The income-tax department has, for some time now, sought to crack down on unlisted companies that issue shares at a premium. This follows the amendment of the Income Tax Act in 2012 by the introduction of Section 56(2) viii(b), an “anti-abuse” clause that insists that investments at a premium that cannot be “explained” to the satisfaction of the taxman will be treated as income. This was introduced, incidentally, following the uproar surrounding the use of unlisted companies in the controversial distribution of 2G telecom licences. The income-tax department’s activism surrounding this clause had raised concerns in the start-up sector, where several rounds of funding are often offered at various different sorts of premiums or discounts to earlier valuations. And now it appears that the ministry of corporate affairs (MCA) has joined in the act, with reports that 2,000 start-ups have received notices from the ministry demanding that they explain why their valuation has fallen as compared to earlier rounds of funding. The tax department was concerned initially only with investments in start-ups by “angel” investors — the MCA has interested itself in all investments. Clearly the scope of intervention in the sector is being increased and not reduced.

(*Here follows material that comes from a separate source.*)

tetragonal K2MgPb (P4/nmm) by r2SCAN -> mass density 2.93 g/cm3, decomposition energy ΔE_d (compound minus competing phases) 17 meV atom⁻¹, cohesive energy E_c 1.76 eV/atom, density of states at the Fermi energy 0.68 per eV per atom
monoclinic NaCuV2O6 (C2/c) by r2SCAN -> mass density 3.54 g/cm3, decomposition energy ΔE_d (compound minus competing phases) -4 meV atom⁻¹, cohesive energy E_c 5.35 eV/atom
monoclinic ordered Hg0.25Cd0.75Bi (P21) by r2SCAN -> mass density 8.86 g/cm3, decomposition energy ΔE_d (compound minus competing phases) 37 meV atom⁻¹, cohesive energy E_c 1.56 eV/atom, density of states at the Fermi energy 0.082 per eV per atom
Ti5RuSb3 (P63/mcm) by r2SCAN -> mass density 7.23 g/cm3, decomposition energy ΔE_d (compound minus competing phases) 125 meV atom⁻¹, cohesive energy E_c 4.65 eV/atom, density of states at the Fermi energy 0.95 per eV per atom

[r2SCAN+D3(BJ)+SOC] A15 W₃Si: density of states within about 0.4 eV of the Fermi level = 0.410 states/eV per atom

The ministry’s intent is, no doubt, to seek to examine if the sector is being used to launder or conceal money. This is a laudable goal. But all such goals must be weighed against the costs of particular methods used to attain them. In this case, the harassment of start-ups has clear and stark costs. The sector is one of the few bright spots of the Indian economy, and has managed to attract an interest from foreign investors. Across the world, the nature of the start-up scene is such that it is far from easy to value a new firm. Not only do market conditions and expectations change between rounds of financing, different investors may be brought on board at different multiples. Demanding that the exact model behind the valuation of a start-up be made transparent reveals a worrying lack of understanding of the sector and of early-stage financing — which is less a science and more an art — in general. There is no clear, transparent and consistent way in which to derive a notional resale value of a company that has just a few tangible assets, less than half a dozen employees, and a minuscule market share. Investors bet on growth, and what they think the market and corporate dynamics will be. It is difficult to see how these will be able to provide a coherent rules-based model of their valuations that will satisfy bureaucrats.
The government, which has often boasted about its “Start Up India” initiative, must follow through on its promises to protect start-ups from the arbitrariness of officials. The first step should, of course, be to rein in the MCA. But the so-called “angel tax”, which takes away 33 per cent of angel investing in a premium, is also pernicious, and should be reviewed. The existing demands should be withdrawn, and cases in various tax tribunals against start-ups abandoned. The harassment of start-ups with little or no resources to fight ministries and the tax department must end.